● Your objective: Check these statements against the football and politics passage below, answering yes or no for each and quoting the exact words that decide it: (a) The passage finds CD Palestino's new kits surprising. (b) Mahmoud Sarsak was detained for more than three years without formal charge. (c) For an Asian Cup qualifying match in 2006, players based in the West Bank and Gaza Strip were given exit visas.

● Passage for review:
-.-.-

If these realities do not fulfill the criteria for fomenting violence, bloodshed, and terrorism, then I do not know what does. And clearly, neither does Gorodischer.
If there is any map people should complain about, it is the one that shows the West Bank and Gaza Strip steadily decreasing in size and contiguity over the past few decades despite international condemnation. Is that the map CD Palestino should feature on its kit? Will pro-Israel communities be proud of the international and humanitarian laws Israel skirts with impunity? Will this let allow them to champion Israel’s honorary title as the only country that gets to complain about other countries’ borders without settling its own?
Considering CD Palestino’s rich heritage, the very same heritage groups like the Simon Wiesenthal Center wish to erase, there is nothing surprising about the team’s new kits.
What is surprising, however, is the argument that politics and football do not mix — an assertion provided by Gorodischer — and that if and when they do, the responsible parties should be punished.
Let us look no further than Israel’s own Beitar Jerusalem, a team with fans that proudly stood behind a ‘Beitar is pure forever’ banner and booed Beitar player Zaur Sadayev, who also happens to be Muslim, the moment he scored his first goal for the team. Do not forget the boos and insults that rain on Sadayev and Muslim teammate Dzhabrail Kadiyev whenever the ball heads their way. (Check out ESPN’s documentary on the team.)
Let us also remember the hundreds of Beitar fans who, out of sheer loyalty to their team and to their state, mauled Palestinian workers at an Israeli mall and — get this — managed to get away with it because of a tired technicality that so many Palestinians are used to hearing: despite video footage, no formal complaint was filed by police.
What are we to make of Israel’s mission to disrupt Palestinian football operations once and for all? The spotlight quickly falls on Mahmoud Sarsak, a footballer for the Palestinian national team who was imprisoned in 2009 and detained and tortured for over three years without formal investigation or charge. The spotlight shifts to the Palestinian national team which, as a unit, has suffered greatly from arbitrary travel restrictions. During an Asian Cup qualifying match in 2006, Israel denied exit visas to all players based in the West Bank and Gaza Strip which effectively led to the Palestinian team’s elimination from the competition. During World Cup qualifying in 2007, a large part of the roster was not allowed to travel to Singapore, thereby forcing Palestine’s national team to forfeit the match. Similar situations have happened since then.

-.-.-

● Supplied information:
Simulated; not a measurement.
{"formula": "K3Cr3TaSe8", "space_group": "R-3m", "property": "magnetic ground state among collinear orders", "method": {"name": "r²SCAN+rVV10", "program": "dft", "known_error": "On metals of V to Ni other than oxides and halides in our tests, it told rightly whether a magnet has a net moment or is an antiferromagnet in 82 of 96, made strong magnets' net moments 14% too large on average, and gave moments to 13 of 22 that have no magnetic order. Its competing phases and elements may have used any of our builds. Put on one zero, their energies agreed within 0.13 meV per atom in nine of ten, but about one magnetic run in fifty ended in another state."}, "notes": ["The moments are spins alone, and a site's is that within a sphere whose radius is about 0.4 of its atom's shortest bond.", "A label such as Se1 counts that element's sites, in the structure's order.", "The values with spin–orbit coupling rest on a further run, with no atom moved and the spins started along c. All the others leave it out.", "The polarisation is averaged over about 0.1 eV.", "Without a U, r²SCAN+rVV10 can turn an insulating sulfide or selenide with moments into a metal, as r²SCAN did GaV₄S₈ in our tests, though most such metals had no gap in HSE06 either.", "r²SCAN+rVV10 can give a metal moments that are too large, or that the real one lacks, and can choose the wrong order."], "caution": "Some of these results are doubtful; see the notes after them.", "structure": {"cell": {"a": 7.521, "c": 22.559}, "sites": [["K", "9d", 0.5, 0, 0.5], ["Cr", "9e", 0.5, 0, 0], ["Ta", "3a", 0, 0, 0], ["Se", "6c", 0, 0, 0.2728], ["Se", "18h", 0.1642, 0.8358, 0.6045]], "relaxed_in": "r²SCAN+rVV10", "starting_structure": "a calculated one from the Alexandria database"}, "values": {"magnetic_order": "ferromagnetic", "kind_of_order_is_decided_in_this_method": false, "net_moment_μB_per_formula_unit": 10.0, "magnetisation_T": 0.32, "site_moments_μB": {"Cr": 3.04, "Ta": 0.51, "Se1": -0.09, "Se2": -0.08}, "spin_polarisation_at_fermi_level_percent": 100, "whole_band_gap_of_the_insulating_spin_eV": 1.38, "with_spin_orbit": {"sizes_of_spin_moments_μB": {"Cr": 3.04, "Ta": 0.5}, "net_spin_moment_μB_per_formula_unit": 9.97}, "without_it_on_the_same_k_points": {"sizes_of_spin_moments_μB": {"Cr": 3.04, "Ta": 0.51}, "net_spin_moment_μB_per_formula_unit": 10.0}, "list_of_orders": [{"order": "parallel spins", "energy_meV_per_magnetic_atom": 0}, {"order": "spins opposed in none of the Cr–Cr pairs at 3.76 Å and all at 7.83 Å", "energy_meV_per_magnetic_atom": 0.4}, {"order": "spins opposed in 1/3 of the Cr–Cr pairs at 3.76 Å and 2/3 at 7.83 Å (0.3 μB on Ta)", "energy_meV_per_magnetic_atom": 28}, {"order": "spins opposed in 2/3 of the Cr–Cr pairs at 3.76 Å and 2/3 at 7.83 Å (0.4 μB on Ta)", "energy_meV_per_magnetic_atom": 30}]}, "ground_state": {"method": "r²SCAN+rVV10", "program": "dft", "energy_above_hull_meV_per_atom": 42}, "notes_on_the_results": {"notes": ["By their coarse meshes of k-points, the list's energies can be several meV off.", "The magnetic order is undecided, since the lowest states are too close to rank with confidence. One of them has opposed spins and no net moment, and the values are for another.", "This is the lowest state found from 12 collinear starts. The list's distances and energies, per Cr or Ta atom, are from rougher runs with fewer k-points, on the structure relaxed from parallel spins. With the full k-points, and relaxed only where that promised a gain, the best other state lies within 0.1 meV per Cr or Ta atom of it. The list leaves out further states, from +36 up.", "The Ta ions lie on a symmetry axis and, by a rough count from the net moment, may have their d level partly filled, and no run started from a Jahn–Teller distortion that alternates from ion to ion. So r²SCAN+rVV10 could have missed a gap that needs such a distortion, or an order of the orbitals or charges.", "The ground state's Fermi level lies about 0.3 eV above a gap of about 0.6 eV, with 1 electron between them for every 15 atoms. It is a half-metal, with its gap in the minority spin."]}}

-.-.-

● Response to the task:
(a) No: "there is nothing surprising about the team’s new kits".
(b) Yes: "detained and tortured for over three years without formal investigation or charge".
(c) No: "Israel denied exit visas to all players based in the West Bank and Gaza Strip".